#TheWhiskeyShot: Poet Spotlight (Wave 2) – Briony Collins

Briony Collins didn’t start out writing poetry so much as rehearsing it. The early years were filled with imitation, not out of a lack of experience, but because poetry, as she’d learned it, belonged to another world. “It wasn’t that I didn’t have anything of my own to write about,” she says. “But poetry still felt entirely inaccessible to someone like me, coming from a low-income household.” All the poets in school were long-dead men, writing about politics, religion, and epic love. “All things that didn’t interest me at the time,” she adds, “as I was very young when I started to explore poetry more seriously—probably around 13 or 14 years old.”

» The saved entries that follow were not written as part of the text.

Calculated properties

Cs2TiF4Cl2 (C2/m), (010) surface, 6.9 Å film by PBEsol => ionization potential 6.97 eV
TaAu4 (I4/mmm, no. 139), Ti dopant on a Ta site, substitution level 1/5 by vdW-DF-C09 => electronic DOS in a window of about ±0.4 eV centered on the Fermi energy 0.493 states/eV per atom
(1 0 0)-oriented Sc2ZrO surface (Cmmm, no. 65), 7.2 Å thin film by MACE-MPA-0 (machine-learned potential) => E_surf 1.14 J m-2
WMo3 (P4/mmm, no. 123), neutral W antisite on the Mo site (next to 8 Mo), Mo-rich limit, 32-atom supercell by PBEsol => defect formation energy 0.00 eV
(11-20)-oriented K4MgCdSn2 surface (P-6m2, no. 187), 7.8 Å thin film by HSE12s => EA 2.69 eV
CaZn2AlSi (I-4m2, no. 119) by rev-vdW-DF2 => computed Eg 0.00 eV
CoAl6Ge2 (P31m, no. 157), neutral Al vacancy (10-fold site), 27-site supercell by HSE06 => electronic DOS in a window of about ±0.4 eV centered on the Fermi energy 0.249 states/eV per atom
SnTiO3 (P-1, no. 2), Bi dopant on a Sn site, substitution level 1/6 by PBEsol (remark: doubtful: it relaxed to a cell whose proportions differ from the given one's by over 8%) => total spin magnetic moment of the cell 0.998 μ_B, largest atomic spin magnetic moment 0.169 μ_B
D03 Cu3Al, Mo dopant on an Al site, substitution level 1/8 by r²SCAN => substitution energy 2.87 eV
FeAgCuO4 (C2/c, no. 15) by AM05 => electronic DOS in a window of about ±0.4 eV centered on the Fermi energy 0.524 states/eV per atom, near-EF spin polarization -35.23 %, largest atomic spin magnetic moment 1.928 μ_B
Sc3Ir2Sn (P4/mmm, no. 123), neutral Sn antisite on the Ir site, 24-site supercell by r²SCAN => average nearest-neighbor outward relaxation at the defect site 0.064 Å, maximum change in position of a host atom 0.129 Å
AuSn5Sb4 (I4/mmm), neutral Sn-on-Sb antisite (site 1 of 2), 30-atom cell by r²SCAN => electronic DOS in a window of about ±0.4 eV centered on the Fermi energy 0.468 states/eV per atom
Ag4Zn (C2/m, no. 12) by PBEsol => electronic DOS in a window of about ±0.4 eV centered on the Fermi energy 0.271 states/eV per atom
Hf6Zr2C3N5 (Cm) by r2SCAN+D3(BJ) => electronic DOS in a window of about ±0.4 eV centered on the Fermi energy 0.237 states/eV per atom
Ti5Co2 (C2/c, no. 15), neutral native Co interstitial, 28-site supercell by r²SCAN => maximum change in position of a host atom 0.713 Å
(1 0 0)-oriented Zn2SnGeAs4 surface (I-4, no. 82), 8.6 Å thin film by r²SCAN => EA 4.79 eV
TiNi3Zn2 (P-3m1) by PBEsol => elastic stiffness constant C33 331.0 GPa, elastic stiffness constant C44 37.43 GPa, νH 0.397
YNb2Al4 (I4/mmm, no. 139), W dopant on a Nb site, substitution level 1/8 by PBEsol => substitution energy 0.41 eV
LuSbI6 (C2, no. 5) by r2SCAN+D4 => atomic volume 42.5 Å³/atom
Nb6WC2N5 (P1, no. 1), neutral C antisite on the N site (site 2 of 5), 28-site supercell by PBEsol => electronic DOS in a window of about ±0.4 eV centered on the Fermi energy 0.351 states/eV per atom
LiBaAlF6 (P312, no. 149) by SCAN+rVV10 (remark: doubtful) => directionally averaged hole effective mass (harmonic mean) 3.236 m0
MgLa2SiO6 (I4/m) by HSE06 => computed Eg 4.94 eV
Hf4NbN5 (I4/m, no. 87) by GAM (remark: doubtful: it includes the strain energy of another functional's geometry) => E_f -0.90 eV/atom
RhPtNi2 (I-4m2, no. 119) by PBEsol => lowest zone-center optical phonon frequency (negative if imaginary) 164.3 cm^-1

Simulation summary

[revPBE+D3(BJ)] tetragonal GeO2, (100) surface plane, 13.3-Å-thick slab (remark: doubtful: it includes the strain energy of another functional's geometry): E_surf = 1.27 J m-2
[BLYP+SOC] W in Im-3m, (110) surface, 4.5 Å film: electron work function = 4.22 eV; vs observed: work function = 5.25 eV (bcc, single crystal, (110) face, field emission retarding potential)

She mimicked what she thought a poet was supposed to be. For longer than she’d like to admit, her work was an echo chamber of other voices. Until one moment snapped her out of it. She was finishing her undergraduate dissertation and sent a poem to her supervisor, a not-so-great piece written from the perspective of an 18th-century ancestor. The response? Brutal and transformative. “Briony. Who are you writing for?” That was the rupture. “I had never written for myself before,” she realises now. “My early work wasn’t poetry; it was posturing.” That same week, she scrapped the poem and wrote Harbour, the opening piece of what would become her debut pamphlet, Blame it on Me. “It was for me, and for my mum.” Now, that’s who she writes for, who she always returns to when her voice is at its most vital.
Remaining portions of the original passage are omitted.